- _Exercise details_
Use the excerpted passage on nickel complexes to answer these questions.
(a) What is the acute angle N1–Ni1–N2 in the fused five-membered ring?
(b) Under what pressure of ethylene was C5 initially employed with various alkylaluminum reagents?
(c) Which co-catalyst was selected as the preferred one for further investigation?

- _Excerpted passage_
Content starts

As shown in Fig. 3, the structure of C9 more closely resembles that of C3. The plane composed of N1, N2 and Ni1 and the plane composed of Cl1, Cl2 and Ni1 form a dihedral angle of 81.87°. The dihedral angles between the aryl ring on N1 and the plane composed of N1, N2 and Ni1 is 83.46°, whereas the aryl ring on N2 and the plane composed of N1, N2 and Ni1 is 79.07°, both slightly smaller than observed in C3. There is a fused five-membered ring comprising nickel and the ligand with an acute angle N1–Ni1–N2 at 82.34(19)°. The imino bond lengths N1–C12, N2–C1 are 1.308(7) Å and 1.284(7) Å, both typical of C=N double bond character.

2.3. Ethylene polymerization

The current focus of this study is the catalytic behavior of nickel complexes ligated by 2,4-dibenzhydryl-N-(2-phenyliminoacenaphthylenylidene)-6-methylbenzenamine ligands. The two groups of nickel(II) bromide and chloride complexes were investigated separately, and evaluated to determine the optimum conditions for catalysis. Initially, the pro-catalyst C5 was employed with various alkylaluminum reagents as co-catalyst/activator at room temperature under 10 atm of ethylene. Treatment with either ethylaluminum sesquichloride (Et₃Al₂Cl₃, EASC) or diethylaluminum chloride (Et₂AlCl) afforded inactive systems (Table 2). However, in the presence of modified methylaluminoxane (MMAO), the pro-catalyst C5 exhibited outstanding catalytic activity, and as a consequence, modified methylaluminoxane was selected as the preferred co-catalyst for further investigation.

Content ends

- _Records provided_

Content starts

Within ML-r2SCAN meta-GGA, a (221)-oriented surface of Ru2TiMg (Fm-3m, No. 225) is found to have a work function of 4.0 eV.
Within ML-r²SCAN+rVV10, P63mc InN(10-10) on Pmc21 AlInN2(010) [wurtzite (10-10)] (remark: this method failed a lab check) is found to have a work of separation of 2.0 J/m².
A (001)-oriented surface of K2U2O16S3 (P-42_1m, No. 113) was studied in ML-r2SCAN meta-GGA, where its surface energy equals 0.2 J/m2.
Within ML-r2SCAN meta-GGA, a-ZrO2 covered by Mo3Re (remark: a learned potential made the glass) is found to have a unrelaxed work of separation of 3.0 J/m².
PdAlSn (P4/nmm) was studied in ML-r2SCAN meta-GGA, where its plasma frequency equals 6.7 eV.
Within ML-r2SCAN meta-GGA, amorphous SiO2/HfO2 with a mixed-oxide dipole layer (75% V, 25% Ge) (remark: a learned potential made the glass; this method failed a lab check; the HfO2 is largely crystalline) is found to have a threshold shift of -0.19 V.
Within ML-r²SCAN+rVV10 with HSE06 band edges, I4/mmm Rb2CaH4(001) on Fm-3m Rb2PtCl6(111), fit 2 is found to have a valence offset (film less substrate) of 1.9 eV.
Within ML-r2SCAN meta-GGA, the interface between ScCu2Ga and AlGaN2(10-10) is found to have an interface energy of 0.0 J/m².
CuRu5Ca24O36 (P-3, No. 147) was studied in ML-r2SCAN meta-GGA, where its formation energy equals -2.7 eV/atom.
ScCuBi2S5 (Cmc2_1, No. 36) was studied in ML-SCAN, where its estimated band gap equals 0.9 eV.
Within ML-r2SCAN meta-GGA, Ga5Hg3 (P4/mmm) is found to have a bulk modulus of 51 GPa.
The (11-1) surface of AcVO4 (P2/c) was studied in ML-r²SCAN+rVV10, where its ionization energy equals 6.8 eV.
Within ML-DD-r²SCANH with spin-orbit coupling, aluminum monotelluride (AlTe) (P2_13, No. 198) is found to have an estimated band gap of 2.2 eV.
C3H4MgN3 (Pna2_1, No. 33) was studied in ML-HSE06 hybrid DFT, where its estimated band gap equals 5.5 eV.
Within ML-r²SCAN with HSE06 band edges, Mn incorporated on the Bi sublattice in SnBi12O20 (I23, No. 197) (optimal growth conditions for forming the defect) (remark: further charges may be stable) is found to have a formation energy with Fermi level in mid gap of 1.2 eV.
Within ML-r²SCAN+rVV10 with HSE06 band edges, rock salt-structured LiCl(001) with a Cr(110) overlayer is found to have an electron barrier of 3.0 eV.
Within ML-r²SCAN+rVV10, Ag2ZnLi2Cl6 (P1, No. 1) is found to have a hole mass of 3.1 m_e.
β-AlIn0.25Ga0.75O3/β-In0.25Ga1.75O3 on β-In0.25Ga1.75O3(001) was studied in an ML model of a dielectric-dependent hybrid with spin–orbit coupling (remark: this method failed a lab check), where its hole barrier from the first layer into the second equals -0.1 eV.
Within ML-r²SCAN+rVV10, Nb3SiSe6 (Pnma, No. 62) is found to have a plasma frequency of 1.5 eV.
Within ML-r2SCAN meta-GGA, a (112)-oriented surface of Al4Zn4Ba (I4/m, No. 87) is found to have a work function of 3.6 eV.
Within ML-r2SCAN meta-GGA, a (10-14)-oriented surface of PuRbF6 (R-3, No. 148) is found to have an ionization energy of 8.3 eV.
Within ML-r²SCAN+rVV10 with HSE06 band edges, I4/mcm Mo5Ge3(100) on Ia-3d Y3Al5O12(100), fit 3 (remark: this method failed a lab check) is found to have an electron barrier of 1.9 eV.
a-HfO2 covered by largely disordered CaOs, interfacial oxygen 2 nm⁻² was studied in ML-r2SCAN meta-GGA (remark: a learned potential made the glass; this method failed a lab check), where its effective work function equals 3.5 eV.
Within ML-r²SCAN+rVV10, Ge13H18S2O6 (P-1) is found to have a formation energy of -0.4 eV/atom.
CaAl2Ge2O7(OH)2·H2O (Pna2_1, No. 33) was studied in ML-r2SCAN meta-GGA, where its hole mass equals 6 m_e.
the interface between PdCoO2 and AlN(000-1) was studied in ML-r2SCAN meta-GGA, where its interface energy equals -3.7 J/m².
Within ML-r2SCAN meta-GGA, a (010)-oriented surface of Ga3Ir2La3 (Cmcm, No. 63) is found to have a work function of 2.5 eV.
A (103)-oriented surface of Sn2Np3Ge3 (I4/mmm, No. 139) was studied in ML-r²SCAN+rVV10, where its work function equals 3.8 eV.
Within ML-r²SCAN+rVV10 with HSE06 band edges, H-phase Ti2AlN(0001)/α-SeO2(100) (remark: this method failed a lab check) is found to have an electron barrier of 2.2 eV.
A (112)-oriented surface of Sn4InPd15 (P4/mmm, No. 123) was studied in ML-r2SCAN meta-GGA, where its surface energy equals 1.4 J/m2.
PdAg8Zn12Mg5 (P4/nmm, No. 129) was studied in ML-r2SCAN meta-GGA, where its plasma frequency equals 6.6 eV.
A (11-1)-oriented surface of PtLi2S3 (C2/m, No. 12) was studied in ML-r2SCAN meta-GGA, where its surface energy equals 0.6 J/m2.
# Learned estimates of DFT results for possibly hypothetical materials

orthorhombic CaLaPu4Cu4Sb4 (Pmma, orthorhombic) / ML-DFT (r2SCAN) / E_form: -0.78 eV/atom
β-Ga2O3/β-Al1.5Ga0.5O3 heterojunction (substrate: β-Ga2O3(001)) / an ML model of a dielectric-dependent hybrid+SOC (remark: this method failed a lab check) / valence band step from the second layer to the first layer: 0.28 eV
GdPdSeBr3 (Cm) / ML-hybrid DFT (HSE06) / predicted band gap: 1.71 eV
monoclinic KTlPu2Cl8 (P2/m, monoclinic) / ML-r2SCAN+rVV10 / predicted band gap: 1.02 eV
amorphous 71SnO2·26.5In2O3·2.6Lu2O3 / ML-r2SCAN with HSE06's shift (remark: a learned potential made the glass; this method failed a lab check) / predicted optical gap E_opt from Tauc extrapolation: 2.19 eV
cubic ZnMg3Te4 (P-43m, cubic), zinc-on-magnesium antisite defect (ZnMg), in the growth that favours it most / ML-r2SCAN with HSE06 band edges (remark: further charges may be stable) / ΔH_f (E_F = E_VBM + E_g/2): 0.02 eV
(001)-oriented orthorhombic Ag3Al surface (Pmmn, orthorhombic) / ML-DFT (r2SCAN) / WF: 4.45 eV
Al2O3/Pt3Ga interface, with 2 interfacial O atoms per nm² / ML-DFT (r2SCAN) (remark: a learned potential made the glass) / work of separation with slabs frozen at the interface geometry: 1.76 J/m2
(10-14)-oriented rhombohedral KNaCl2 surface (R-3m, rhombohedral) / ML-DFT (r2SCAN) / ionization energy: 6.59 eV
In4Sn3O12(001)/Ba3P2O8(0001) interface / ML-r2SCAN+rVV10 with HSE06 band edges / valence band step from the substrate to the film: -1.20 eV
orthorhombic K2Zr2O5 (Pnna, orthorhombic), potassium vacancy diffusion, ion charge: 2, path: the easiest / ML-r2SCAN on a learned potential's paths / diffusion barrier: 0.60 eV
orthorhombic Au4Mg3Sb (Pmm2, orthorhombic) / ML-DFT (r2SCAN) / E_form: -0.43 eV/atom
InAs0.625P0.375/In0.3125Ga0.6875Sb heterojunction (substrate: InP(001)) / ML-HSE06+SOC (remark: this method failed a lab check) / valence band step from the second layer to the first layer: -1.01 eV
(102)-oriented triclinic BaLaCuS3 surface (P1, triclinic) / ML-r2SCAN+D4 / ionization energy: 4.26 eV
triclinic Cs2Li2Ni3Mn2S6(AsS4)2 (P-1, triclinic) / ML-r2SCAN+U+rVV10 / predicted band gap: 0.84 eV
Ag3PSe4(010) grown on Cs2SnCl6(110) / ML-r2SCAN+rVV10 (remark: this method failed a lab check) / interface separation energy: 0.23 J/m2
triclinic La4Bi2O9 (P1, triclinic), substitutional indium on the bismuth site (InBi) / an ML model of the study of a defect (r2SCAN, against HSE06's band edges) (remark: further charges may be stable) / energy of formation of the defect with the Fermi energy at the gap centre, in the growth limit that favours it: 0.79 eV
BiAl0.75Sc0.25O3/BiGa0.5In0.5O3 heterojunction (substrate: Sr0.5Ca0.5TiO3(001)) / an ML model of a dielectric-dependent hybrid+SOC (remark: this method failed a lab check) / valence band step from the second layer to the first layer: -0.19 eV
amorphous 88.7SiO2·8.2SrO·3.1Y2O3 / ML-DFT (r2SCAN) (remark: a learned potential made the glass) / energy of formation: -3.00 eV/atom
β-AlGaO3/β-Al0.75Ga1.25O3 heterojunction (substrate: β-Al0.5Ga1.5O3(001)) / an ML model of a dielectric-dependent hybrid+SOC (remark: this method failed a lab check) / conduction band step from the first layer to the second layer: -0.28 eV
LaSc0.5In0.5O3/Ba0.5Pb0.5ZrO3 heterojunction (substrate: KTaO3(001)) / an ML model of a dielectric-dependent hybrid+SOC (remark: this method failed a lab check) / conduction band step from the first layer to the second layer: -1.89 eV
HfIr3(111)/Ga2AsP(001) [zincblende (100)] interface / ML-r2SCAN+rVV10 with HSE06 band edges (remark: this method failed a lab check) / n-SBH: 1.05 eV
As2Te3(001)/ZnGa2O4(100) interface / ML-r2SCAN+rVV10 with HSE06 band edges / valence band step from the substrate to the film: 3.48 eV
CeO2(110) grown on BaAg5(10-10) / ML-r2SCAN+rVV10 (remark: this method failed a lab check) / interface separation energy: 1.37 J/m2
LaAl0.25Sc0.75O3/AgTaO3 heterojunction (substrate: SrTiO3(001)) / an ML model of a dielectric-dependent hybrid+SOC (remark: this method failed a lab check) / conduction band step from the first layer to the second layer: -2.51 eV
monoclinic Na2Au3US5 (C2/m, monoclinic), at 300 K / ML-DFT (r2SCAN) / k_L (no isotope scattering): 1.21 W m-1 K-1
trigonal Ca2Al9Zn2P (P3m1, trigonal), neutral missing aluminum atom (VAl), Al-rich / ML-DFT (r2SCAN) / defect formation energy: 0.35 eV
interface between ScTaO4 and 1L MoSe2 / ML-r2SCAN with hybrid band edges (remark: a learned potential made the glass; this method failed a lab check) / conduction band discontinuity (insulator relative to the semiconductor): 1.35 eV
monoclinic NaBSe3 (P2_1/c, monoclinic) / ML-hybrid DFT (HSE06) / high-frequency dielectric constant ε_∞: 5.22
Au(001) on litharge-type PbO(001) / ML-r2SCAN+rVV10 (remark: this method failed a lab check) / work of interfacial separation per unit area: 0.77 J/m2
triclinic Tl4TeAtAu4Cl5 (P-1, triclinic) / ML-r2SCAN+rVV10 and HSE06 / high-frequency dielectric constant ε_∞: 5.96
monoclinic CrVSe2O8 (P2_1/c, monoclinic) / ML-r2SCAN+U+rVV10 / bulk modulus K: 47.0 GPa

{"formula": "amorphous Hf₀.₅₅Si₀.₂₄Al₀.₂₁O₀.₇₅₈N₀.₇₅₈", "xc": "ML-r²SCAN with HSE06's shift", "remark": "a learned potential made the glass; this method failed a lab check", "predicted Tauc bandgap E_g [eV]": 3.71}
{"formula": "TiB", "sg": "P6₃/mmc, No. 194", "xc": "ML-r2SCAN", "predicted VBM–CBM gap [eV]": 0.00}
{"formula": "Bi₂OS₂", "sg": "P4/nmm, No. 129", "case": "carriers: holes", "xc": "ML-HSE06 with spin-orbit coupling where it matters, averaged at 300 K, over all directions", "⟨m_h*⟩ (HSE06) [m₀]": 0.257}
{"formula": "Hf₁₅ReS₃₂", "sg": "Cm, No. 8", "xc": "ML-HSE06", "predicted VBM–CBM gap [eV]": 1.39}
{"formula": "Ho₂GeCl₂", "sg": "R-3m, No. 166", "case": "(0001) face", "xc": "ML-r²SCAN+rVV10", "remark": "4f levels left out", "VBM depth below vacuum [eV]": 4.44}
{"formula": "Na₂Cr₂HfS₆", "sg": "C2/m, No. 12", "xc": "ML-r²SCAN and r²SCAN+rVV10", "static relative permittivity": 13.0}
{"formula": "Mg4ZnTe5", "sg": "Cmc21", "case": "temperature: 300", "xc": "ML-r²SCAN+rVV10", "isotropic average of the lattice thermal conductivity tensor at 300 K without isotopic disorder (phonon Boltzmann equation, r2SCAN meta-GGA) [W/m-K]": 9.0}
{"formula": "Cu2AlBSe4", "sg": "I-4", "case": "Fe on Cu's site", "xc": "ML-r²SCAN with HSE06 band edges", "remark": "further charges may be stable", "donor level (+1/0) above E_v [eV]": 1.11}
{"formula": "Ru", "sg": "P6₃/mmc, No. 194", "case": "dilute Ca solute", "xc": "ML-r2SCAN", "ΔH_sol (elemental solute reference) [eV]": 2.90}
{"formula": "Li₂Si₂O₅", "sg": "Aem2, No. 39", "xc": "ML-HSE06", "predicted VBM–CBM gap [eV]": 7.08}
{"formula": "C₁₅H₇N₅Se", "sg": "P2₁, No. 4", "case": "(10-1) face", "xc": "ML-r2SCAN", "E_surf [J/m2]": 0.05}
{"formula": "HfGeN₂", "sg": "P4/mmm, No. 123", "case": "neutral N monovacancy, in the nitrogen-rich limit", "xc": "ML-r2SCAN", "ΔE_f [eV]": 1.03}
{"formula": "KNa₂GdAgI₇Cl₂", "sg": "Cm, No. 8", "xc": "ML-r²SCAN+rVV10", "effective mass of a hole (m*_h) [m₀]": 1.00}
{"formula": "ZrNi₂Sb₂", "sg": "I4/mmm, No. 139", "case": "Ni and Sb on each other's sites, charge: 0", "xc": "ML-r2SCAN", "site-exchange energy for two neighboring atoms [eV]": 2.57}
{"formula": "β-Al0.5In0.5GaO3/β-Al1.5In0.25Ga0.25O3 on β-Al0.75In0.5Ga0.75O3(010)", "xc": "an ML model of a dielectric-dependent hybrid + SOC", "remark": "this method failed a lab check", "ΔE_v (first layer relative to the second layer) [eV]": 0.38}
{"formula": "La₂MgGa₃", "sg": "Cm, No. 8", "xc": "ML-r2SCAN", "compression modulus [GPa]": 58}
{"formula": "amorphous Hf51Y30Al19 oxynitride with 13% N", "xc": "ML-r2SCAN", "remark": "a learned potential made the glass", "static dielectric constant": 18.4}
{"formula": "VWSn", "sg": "I4/mmm, No. 139", "xc": "ML-r2SCAN", "intrinsic resistivity at 300 K [uOhm cm]": 36.6}
{"formula": "Mg₂NbN₃", "sg": "Ccc2, No. 37", "case": "N monovacancy", "xc": "ML-HSE06", "remark": "further charges may be stable", "donor level (+1/0) above E_v [eV]": 2.83}
{"formula": "NaScSiO₄", "sg": "Pnma, No. 62", "case": "300 K", "xc": "ML-r2SCAN", "lattice contribution to thermal conductivity in the isotopically pure limit [W/m-K]": 6.2}
{"formula": "K₂Ca₁₄Be₁₄TeAs₁₄Se₇", "sg": "P2₁, No. 4", "xc": "ML-r2SCAN", "predicted VBM–CBM gap [eV]": 1.40}
{"formula": "amorphous 46.7HfO₂–19.8Al₂O₃–33.5SiO₂ (mol%)", "xc": "ML-r²SCAN with HSE06's shift", "remark": "a learned potential made the glass; this method failed a lab check", "predicted Tauc bandgap E_g [eV]": 5.93}
{"formula": "ScTl₂Sb", "sg": "P4/mmm, No. 123", "case": "(110) face", "xc": "ML-r²SCAN+rVV10", "E_surf [J/m2]": 0.56}
{"formula": "Pb(111) coating on SrF₂(111)", "xc": "ML-r²SCAN+rVV10 with HSE06 band edges", "Schottky barrier height for electrons [eV]": 3.40}
{"formula": "Cr16SiC4", "sg": "P-4m2", "xc": "ML-r2SCAN", "ΔH_f [eV/atom]": 0.06}
{"formula": "P4₂/nmc ZrO₂(100)/Pnma Ca₂GeO₄(010) stack", "xc": "ML-r²SCAN+rVV10 with HSE06 band edges", "ΔE_v (film relative to the substrate) [eV]": 0.19}
{"formula": "Sc(0001) coating on Ti-terminated TiB₂(0001)", "xc": "ML-r²SCAN+rVV10", "remark": "this method failed a lab check", "interfacial work of separation [J/m2]": 3.62}
{"formula": "U8NbMo2Tc", "sg": "Pmmm", "xc": "ML-r²SCAN+rVV10", "compression modulus [GPa]": 193}
{"formula": "Nb5Si3 on GaSb(001)", "xc": "ML-r²SCAN with HSE06 band edges", "remark": "this method failed a lab check", "Schottky barrier height for electrons [eV]": 0.45}
{"formula": "AlZn₁₁O₁₈", "sg": "P1, No. 1", "xc": "ML-r²SCAN+U", "conduction-band effective mass [m₀]": 6.1}
{"formula": "Zn₄Se₅", "sg": "C2, No. 5", "xc": "ML-r²SCAN+rVV10", "remark": "without LO-TO splitting", "top zone-centre optical mode [1/cm]": 233}
{"formula": "Y₃MoN₅", "sg": "Pbcn, No. 60", "case": "S replacing N", "xc": "ML-HSE06", "remark": "further charges may be stable", "donor level (+1/0) above E_v [eV]": 2.10}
## Sr3In6RhAuSe12O2 [P4/nmm], interstitial Sr, in the growth that favours it most
ML-r2SCAN with HSE06 band edges results
remark: further charges may be stable
formation energy with the Fermi level at midgap: 2.4 eV

## GaN4PZn2 [I-4], Li_Zn
an ML model of the study of a defect (r2SCAN, against HSE06's band edges) results
remark: further charges may be stable
defect formation energy for a midgap Fermi level, minimized over the allowed atomic chemical potentials: 0.8 eV

## Nb2O5 [C2/c], Fe_Nb, growth conditions giving the lowest defect formation energy
ML-r2SCAN with HSE06 band edges results
remark: further charges may be stable
formation energy with the Fermi level at midgap: 1.5 eV

## CdZnSi2P4 [I-4], Ge on P's site
an ML model of the study of a defect (r2SCAN, against HSE06's band edges) results
remark: further charges may be stable
defect formation energy for a midgap Fermi level, minimized over the allowed atomic chemical potentials: 1.1 eV

## MgSSbY [R3m], S_Sb, growth conditions giving the lowest defect formation energy
ML-r2SCAN+rVV10 with HSE06 band edges results
remark: further charges may be stable
formation energy with the Fermi level at midgap: 0.3 eV

## Ba3P2Se8 [P21/c], K on Ba's site, in the growth that favours it most
ML-r2SCAN+rVV10 with HSE06 band edges results
remark: further charges may be stable
formation energy with the Fermi level at midgap: 0.0 eV

## O12P4RbY [P21/c], v_O, growth conditions giving the lowest defect formation energy
ML-r2SCAN with HSE06 band edges results
remark: further charges may be stable
formation energy with the Fermi level at midgap: 1.1 eV

## BiInSe [P1], v_Bi, growth conditions giving the lowest defect formation energy
ML-r2SCAN with HSE06 band edges results
remark: further charges may be stable
formation energy with the Fermi level at midgap: 1.1 eV

## wurtz-stannite AgCd2GaS4, H_i, growth conditions giving the lowest defect formation energy
ML-r2SCAN with HSE06 band edges results
remark: further charges may be stable
formation energy with the Fermi level at midgap: 1.2 eV

## CuSTeY [P21/c], Er_Y, growth conditions giving the lowest defect formation energy
ML-r2SCAN with HSE06 band edges results
remark: further charges may be stable
formation energy with the Fermi level at midgap: 0.2 eV

## BrCl4K5 [C2/m], v_K, growth conditions giving the lowest defect formation energy
ML-r2SCAN+rVV10 with HSE06 band edges results
remark: further charges may be stable
formation energy with the Fermi level at midgap: 0.2 eV

## MgHg2S3 [Imm2], In on Mg's site
an ML model of the study of a defect (r2SCAN+rVV10, against HSE06's band edges) results
remark: further charges may be stable
defect formation energy for a midgap Fermi level, minimized over the allowed atomic chemical potentials: -0.5 eV

## Ag2In2S5Zn [Cm], Co_Zn, growth conditions giving the lowest defect formation energy
ML-r2SCAN with HSE06 band edges results
remark: further charges may be stable
formation energy with the Fermi level at midgap: 0.1 eV

## As3In4P [P-43m], H_i
an ML model of the study of a defect (r2SCAN+rVV10, against HSE06's band edges) results
remark: further charges may be stable
defect formation energy for a midgap Fermi level, minimized over the allowed atomic chemical potentials: 1.4 eV

## P6Rb4Se18Th2 [P-1], Ge_Se, growth conditions giving the lowest defect formation energy
ML-r2SCAN+rVV10 with HSE06 band edges results
remark: further charges may be stable
formation energy with the Fermi level at midgap: 1.9 eV

## Zn2SSe [Cm], S on Se's site, in the growth that favours it most
ML-r2SCAN+rVV10 with HSE06 band edges results
remark: further charges may be stable
formation energy with the Fermi level at midgap: 0.0 eV

## Mg2O3Zn [P-3m1], H_i
an ML model of the study of a defect (r2SCAN, against HSE06's band edges, with one trapped carrier's self-interaction removed) results
remark: further charges may be stable
defect formation energy for a midgap Fermi level, minimized over the allowed atomic chemical potentials: 1.5 eV

## Ag2MgSe4Sn [I-42m], H_i
an ML model of the study of a defect (r2SCAN+rVV10, against HSE06's band edges) results
remark: further charges may be stable
defect formation energy for a midgap Fermi level, minimized over the allowed atomic chemical potentials: 1.3 eV

## AlKO4Si [Pna21], v_O, growth conditions giving the lowest defect formation energy
ML-r2SCAN with HSE06 band edges results
remark: further charges may be stable
formation energy with the Fermi level at midgap: 1.1 eV

## MgSe8Zn7 [F-43m], Al_Mg, growth conditions giving the lowest defect formation energy
ML-r2SCAN with HSE06 band edges results
remark: further charges may be stable
formation energy with the Fermi level at midgap: -0.5 eV

## P2Rh [P21/c], Te_P, growth conditions giving the lowest defect formation energy
ML-r2SCAN with HSE06 band edges results
remark: further charges may be stable
formation energy with the Fermi level at midgap: 0.7 eV

## Be3S2Se [Immm], N_Se, growth conditions giving the lowest defect formation energy
ML-r2SCAN with HSE06 band edges results
remark: further charges may be stable
formation energy with the Fermi level at midgap: 1.5 eV

## Cd4S3Se [R3m], N_Se, growth conditions giving the lowest defect formation energy
ML-r2SCAN+rVV10 with HSE06 band edges results
remark: further charges may be stable
formation energy with the Fermi level at midgap: 2.8 eV

## Cd2Mg6S7Se [C2], H_i, growth conditions giving the lowest defect formation energy
ML-r2SCAN with HSE06 band edges results
remark: further charges may be stable
formation energy with the Fermi level at midgap: 1.6 eV

## Ge3Si13 [P1], Co_Ge, growth conditions giving the lowest defect formation energy
ML-r2SCAN with HSE06 band edges results
remark: further charges may be stable
formation energy with the Fermi level at midgap: 2.9 eV

## Mg4Te3S [Pmm2], Si on Mg's site
an ML model of the study of a defect (r2SCAN+rVV10, against HSE06's band edges, with one trapped carrier's self-interaction removed) results
remark: further charges may be stable
defect formation energy for a midgap Fermi level, minimized over the allowed atomic chemical potentials: 1.7 eV

## CdHgMg2Se4 [I-42m], Li_Cd, growth conditions giving the lowest defect formation energy
ML-r2SCAN with HSE06 band edges results
remark: further charges may be stable
formation energy with the Fermi level at midgap: 0.4 eV

## BeVS3 [Cmc21], V on S's site, in the growth that favours it most
ML-r2SCAN+rVV10 with HSE06 band edges results
remark: further charges may be stable
formation energy with the Fermi level at midgap: 2.8 eV

## ZrF2 [P21/m], O on F's site, in the growth that favours it most
ML-r2SCAN+rVV10 with HSE06 band edges results
remark: further charges may be stable
formation energy with the Fermi level at midgap: 0.1 eV

## As3YZn3 [P63/mmc], Cu_Zn
an ML model of the study of a defect (r2SCAN+rVV10, against HSE06's band edges) results
remark: further charges may be stable
defect formation energy for a midgap Fermi level, minimized over the allowed atomic chemical potentials: -0.2 eV

## LaO4Sb [P21/c], F_i
an ML model of the study of a defect (r2SCAN+rVV10, against HSE06's band edges, with one trapped carrier's self-interaction removed) results
remark: further charges may be stable
defect formation energy for a midgap Fermi level, minimized over the allowed atomic chemical potentials: 1.4 eV

## CsPbVS4 [P21/m], Br on S's site
an ML model of the study of a defect (r2SCAN+rVV10, against HSE06's band edges) results
remark: further charges may be stable
defect formation energy for a midgap Fermi level, minimized over the allowed atomic chemical potentials: 0.5 eV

Content ends

- _Written solution_
(a) 82.34(19)°
(b) 10 atm
(c) Modified methylaluminoxane (MMAO)